I’ve had several computers that were less powerful than the iPhone 3G S. My Intel 486 machine was bleeding-edge at the time, but could not compare to the ones like my 300-MHz Pentium powered PC that I owned just a few years down the pike. iPhone owners will soon experience a similar phenomenon, and some apps in the App Store will be off limits to anyone that doesn’t have the latest Apple hardware.
The iPhone 3G S has a 600MHz CPU, 256MB of RAM (my family’s Commodore 128’s clock speed was about 4 MHz, and it had 128KB of memory).

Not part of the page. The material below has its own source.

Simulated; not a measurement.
{"formula": "Nb3W2Mo", "space_group": "Cmmm", "property": "relaxed structure and formation energy", "method": {"name": "r²SCAN", "program": "dft", "known_error": "On alloys and other crystals with few anions or none in our tests, it missed measured formation enthalpies by 0.05 eV per atom and volumes by 1.5% on average. Its competing phases and elements may have used any of our builds. Put on one zero, their energies agreed within 0.13 meV per atom in nine of ten, but about one magnetic run in fifty ended in another state."}, "notes": ["A learned potential took the relaxation's first steps, and DFT finished it. No distortion of lower symmetry was looked for, except any that an order of spins or orbitals brings, so the crystal may be unstable against one.", "The values with spin–orbit coupling rest on a further run, with no atom moved. All the others leave it out.", "The hull is built from a list of measured and predicted phases of these elements, in the same method. Most of those were relaxed by a learned potential and then loosely by DFT, which in a few left the potential's cell as it was.", "In our tests the cohesive energies of 22 transition metals missed by 0.4 eV per atom on average, and a compound carries its elements' errors in proportion.", "The states at the Fermi level are averaged over about 0.1 eV.", "A label such as Nb1 counts that element's sites, in the structure's order.", "The formation energy is relative to bcc Nb, bcc W and bcc Mo.", "Our list of phases has no other structure of this formula, so none was compared."], "structure": {"cell": {"a": 4.558, "b": 13.673, "c": 6.453}, "sites": [["Nb", "4k", 0, 0, 0.2503], ["Nb", "8n", 0, 0.333, 0.2509], ["W", "2b", 0.5, 0, 0], ["W", "2c", 0.5, 0, 0.5], ["W", "4i", 0, 0.1668, 0], ["Mo", "4j", 0, 0.1661, 0.5]], "relaxed_in": "r²SCAN", "before_relaxation": {"source": "a calculated one from the Alexandria database", "space_group": "Cmmm", "cell": {"a": 4.579, "b": 13.753, "c": 6.475}, "sites": [["Nb", "4k", 0, 0, 0.2504], ["Nb", "8n", 0, 0.3331, 0.2509], ["W", "2b", 0.5, 0, 0], ["W", "2c", 0.5, 0, 0.5], ["W", "4i", 0, 0.1668, 0], ["Mo", "4j", 0, 0.1662, 0.5]]}}, "values": {"formation_energy_eV_per_atom": -0.066, "energy_above_hull_meV_per_atom": 17, "cohesive_energy_eV_per_atom": 6.88, "band_gap_eV": 0.0, "states_at_fermi_level_per_eV_per_atom": 0.55, "unenhanced_sommerfeld_coefficient_mJ_per_K2_per_mol_of_atoms": 1.3, "density_g_per_cm3": 12.26, "volume_Å3_per_atom": 16.76, "magnetic_order": "none", "formation_energy_with_spin_orbit_eV_per_atom": -0.058, "band_gap_with_spin_orbit_eV": 0.0, "states_at_fermi_level_with_spin_orbit_per_eV_per_atom": 0.55, "dimensions_of_bonding": 3, "is_polar": false, "nearest_neighbours_Å": {"Nb–Mo": 2.78, "Nb–W": 2.79}, "neighbours": {"Nb1": "2 Mo at 2.78 Å, 6 W (4 at 2.79 and 2 at 2.80 Å) and 6 Nb (1 at 3.22 and 5 at 3.23 Å)", "Nb2": "3 Mo at 2.79 Å, 5 W (2 at 2.79 and 3 at 2.80 Å) and 6 Nb (3 at 3.22, 2 at 3.23 and 1 at 3.24 Å)", "W1": "8 Nb (4 at 2.79 and 4 at 2.80 Å) and 6 W (4 at 3.22 and 2 at 3.23 Å)", "W2": "8 Nb at 2.79 Å, 4 Mo at 3.22 Å and 2 W at 3.23 Å", "W3": "8 Nb (2 at 2.79 and 6 at 2.80 Å), 4 W at 3.22 Å and 2 Mo at 3.23 Å", "Mo": "8 Nb (2 at 2.78 and 6 at 2.79 Å), 4 W (2 at 3.22 and 2 at 3.23 Å) and 2 Mo at 3.23 Å"}, "lowest_mixture_of_other_formulas": [{"formula": "NbW", "space_group": "Fd-3m", "share_of_atoms": 0.606, "formation_energy_eV_per_atom": -0.058, "structure_is_from": "OQMD"}, {"formula": "Nb5Mo4", "space_group": "P-3m1", "share_of_atoms": 0.273, "formation_energy_eV_per_atom": -0.125, "structure_is_by_analogy": true}, {"formula": "Nb3W2Mo3", "space_group": "Immm", "share_of_atoms": 0.121, "formation_energy_eV_per_atom": -0.117, "structure_is_by_analogy": true}], "energy_above_that_mixture_meV_per_atom": 17}, "notes_on_the_results": {"notes": ["The relaxed crystal is itself among the listed phases, one from Alexandria.", "No lower state came from starting with parallel or opposed spins."]}, "run_times": {"relaxation_and_ground_state": ["The learned potential PET-MAD, first guess at the structure, which DFT may not use (12 atoms): 11 s on 4 vCPUs (AMD EPYC).", "r²SCAN single point, 8 runs (12 atoms): from 12 s (160 k-points, light settings) to 30 s (160 k-points, spin-polarised, light settings) on 4 vCPUs (AMD EPYC), summing to 2.8 min.", "r²SCAN single point, 4 runs (24 atoms, spin-polarised, light settings): from 18 s (80 k-points) to 28 s (96 k-points) on 16 vCPUs (AMD EPYC), summing to 83 s.", "r²SCAN relaxation, 2 runs (12 atoms): 11 s (192 k-points, 5 steps) and 18 s (432 k-points, 4 steps) on 16 vCPUs (AMD EPYC).", "r²SCAN single point with band energies (12 atoms, 216 k-points, bands at 214 k-points): 13 s on 16 vCPUs (AMD EPYC).", "r²SCAN single point with density of states (12 atoms, 135 k-points, 1,080-point k-mesh for the density of states): 10 s on 16 vCPUs (AMD EPYC).", "r²SCAN+SOC single point with density of states (12 atoms, 135 k-points, 1,080-point k-mesh for the density of states): 49 s on 16 vCPUs (AMD EPYC).", "Together these used 61 vCPU-minutes."]}}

The graphics processor in the 3G S is the PowerVR SGX (same as the Palm Pre) that supports OpenGL ES 2.0 3D graphics–meaning, it would blow my old desktop PCs out of the water.
The iPhone 3G only supports version 1.1 of the OpenGL ES specification. It’s possible to write an iPhone app that provides basic graphics on an iPhone 3G and better ones on an iPhone 3G S, but many developers may not bother. That means owners of the iPhone 3G will not be able to run applications and games with souped-up graphics. An increasing number of applications will be off limits, essentially being roped off into a VIP section of the App Store. How that will affect application development is an open question.
My take is that developers will need to decide which version of the iPhone they will be targeting. With Apple offering the iPhone 3G for $99, its market share will ostensibly increase–especially if Apple opens up to another domestic carrier in the U.S. Developers have finite resources, and will have to pick one or the other.
Consequently, there may not be many advanced games available for the 3GS for some time. Over time, the number of 3G S owners will hit a critical mass, and developers will target it more often. If I was buying the 3G S simply so that I could play more advanced games, I wouldn’t be in a rush to get one.